Problem to work on | In the page text on pattern recall and capacity, how many mutually orthogonal patterns can a type I net store, and how many bits of information does each have, please?

Page text |
<<<<
The net remembers $x_\alpha$ as an equilibrium state when

$$\tilde{\lambda}_\alpha > \tilde{\varepsilon}_\alpha - \frac{\sigma^2}{n} \tag{23}$$

Moreover, the net recalls $x_\alpha$ correctly from $z$ belonging to $N(x_\alpha, s_\alpha)$ where

$$s_\alpha = \frac{n}{2}\!\left(\tilde{\lambda}_\alpha - \tilde{\varepsilon}_\alpha\right) + \frac{\sigma^2}{2} \tag{24}$$

As $\lambda_\alpha$ becomes large, or $\tilde{\varepsilon}_\alpha$ becomes small, $x_\alpha$ can be remembered better. When the $x_\alpha$ are orthogonal to one another, $\tilde{\varepsilon}_\alpha = 0$ holds and all the patterns are remembered. If their relative frequencies are the same, $x_\alpha$ is recalled from a pattern belonging to $N(x, s_\alpha)$, where

$$s_\alpha = \frac{(1 - \sigma_\alpha^2)n}{2m} + \frac{\sigma^2}{2}\,.$$

Capacity

A type I net can store $n$ mutually orthogonal patterns, each with $n$ bits of information. The number of independent synaptic weights is $\tfrac{1}{2}n(n+1)$ — the net stores as many bits as it has parameters.
>>>>
Supplied data |
<<<<
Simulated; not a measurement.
{"formula": "Ra3HgGe2O8", "space_group": "P-3m1", "property": "spin–orbit splittings at the band edges", "method": {"name": "r²SCAN with spin–orbit coupling", "program": "dft", "known_error": "In our tests on 11 semiconductors with no atom heavier than tellurium, r²SCAN's split-off energies were typically 5% under the measured ones (in Carrier and Wei, arXiv:cond-mat/0403409), while its gaps are usually too narrow, and its spin splittings have had only one test against measurement (Sakano et al., arXiv:1205.3005)."}, "notes": ["The bands, and so the gap, were made self-consistent with spin–orbit coupling, with no atom moved.", "The crystal has an inversion, which with time reversal keeps every level twofold, so no band's spins are split.", "The remaining notes are on the crystal's structure and ground state.", "Nearly all the compounds of Ra from which the hull is built are copies of like elements' compounds, so a missing competing phase is likelier than usual.", "The gap in r²SCAN is typically 20 to 30% too narrow, by our tests."], "values": {"r²SCAN_gap_without_the_coupling_eV": 2.27, "r²SCAN_gap_with_the_coupling_eV": 2.24, "valence_top_at": "A", "conduction_bottom_at": "Γ", "valence_spin_splitting_meV": 0, "valence_spin_splitting_coefficient_α_eV_Å": 0, "conduction_spin_splitting_meV": 0, "conduction_spin_splitting_coefficient_α_eV_Å": 0}, "structure": {"cell": {"a": 5.968, "c": 7.722}, "sites": [["Ra", "1a", 0, 0, 0], ["Ra", "2d", "1/3", "2/3", 0.3371], ["Hg", "1b", 0, 0, 0.5], ["Ge", "2d", "1/3", "2/3", 0.7853], ["O", "2d", "1/3", "2/3", 0.0081], ["O", "6i", 0.1745, 0.8255, 0.6979]], "relaxed_in": "r²SCAN", "starting_structure": "a guess, made by putting other elements into a known structure and scaling its cell"}, "ground_state": {"method": "r²SCAN", "program": "dft", "energy_above_hull_meV_per_atom": 46, "magnetic_order": "none"}, "notes_on_the_results": {"notes": ["Without the coupling, neither edge is a threefold level that lies clear of the other bands, so no split-off energy is given."]}, "run_times": {"this_property": ["r²SCAN+SOC single point with band energies (14 atoms, 36 k-points, with a search for the band edges over many further k-points): 3.6 min on 16 vCPUs (Intel Xeon)."]}}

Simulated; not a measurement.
{"formula": "TlI", "space_group": "Pm-3m", "property": "the optical frequencies, with the atoms that move in each", "method": {"name": "lattice dynamics at Γ, starting from the crystal as relaxed in B3LYP", "program": "our DFT code", "run_in": "B3LYP", "as_run": ["Our DFT code calculated the vibrations at Γ by perturbation theory in B3LYP, for the relaxed crystal."], "by_quantity": ["highest phonon at Γ without LO–TO splitting: B3LYP; negative for an imaginary frequency, so the structure is unstable in this method"], "in_general": "The harmonic frequencies at the zone centre of the primitive cell are calculated in the ground state's own method and magnetic order, for a metal or an insulator. They leave out the longitudinal shift, anharmonicity and the rest of the zone, so they can't show that a crystal is stable. Against 15 or more crystals' measurements, r²SCAN's and HSE06's highest frequency was typically 2 or 3% off, more if soft. Our DFT code gives the force constants, or VASP the forces on displaced atoms, from which our own scripts take them. The scripts impose the crystal's symmetry and the acoustic sum rule, and find the modes.", "caveats": ["An imaginary frequency means that in B3LYP the crystal would distort along that vibration."]}, "notes": ["Our DFT code calculated the vibrations at Γ by perturbation theory in B3LYP, for the relaxed crystal."], "caution": "Some of these results are doubtful; see the notes after them.", "structure": {"cell": {"a": 4.399}, "sites": [["Tl", "1a", 0, 0, 0], ["I", "1b", 0.5, 0.5, 0.5]], "relaxed_in": "B3LYP", "starting_structure": "a calculated one from the Materials Project"}, "values": {"lowest_optical_vibration_at_Γ_in_cm⁻¹": -21, "highest_vibration_at_Γ_without_the_longitudinal_shift_in_cm⁻¹": -21}, "notes_on_the_results": {"notes": ["Optical vibrations at Γ in cm⁻¹: 21i (×3). Its kinetic energy is 62% I and 38% Tl. In a polar crystal these are the transverse frequencies.", "An imaginary frequency means that in B3LYP the crystal would distort along that vibration. Moving the atoms along the vibration at 21i cm⁻¹ would lower the space group to P4mm, R3m or Amm2, or further, depending on how its components are combined.", "With an imaginary vibration, no element's frequency in step with its copies is given, nor the root mean square of all."]}, "run_times": {"this_calculation": ["Our DFT code, B3LYP DFPT Γ-point phonons with their ground state (2 atoms, 256 k-points): 2.2 min on 16 vCPUs (Intel Xeon)."]}}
>>>>
Answer for this exercise | $n$ mutually orthogonal patterns, each with $n$ bits of information.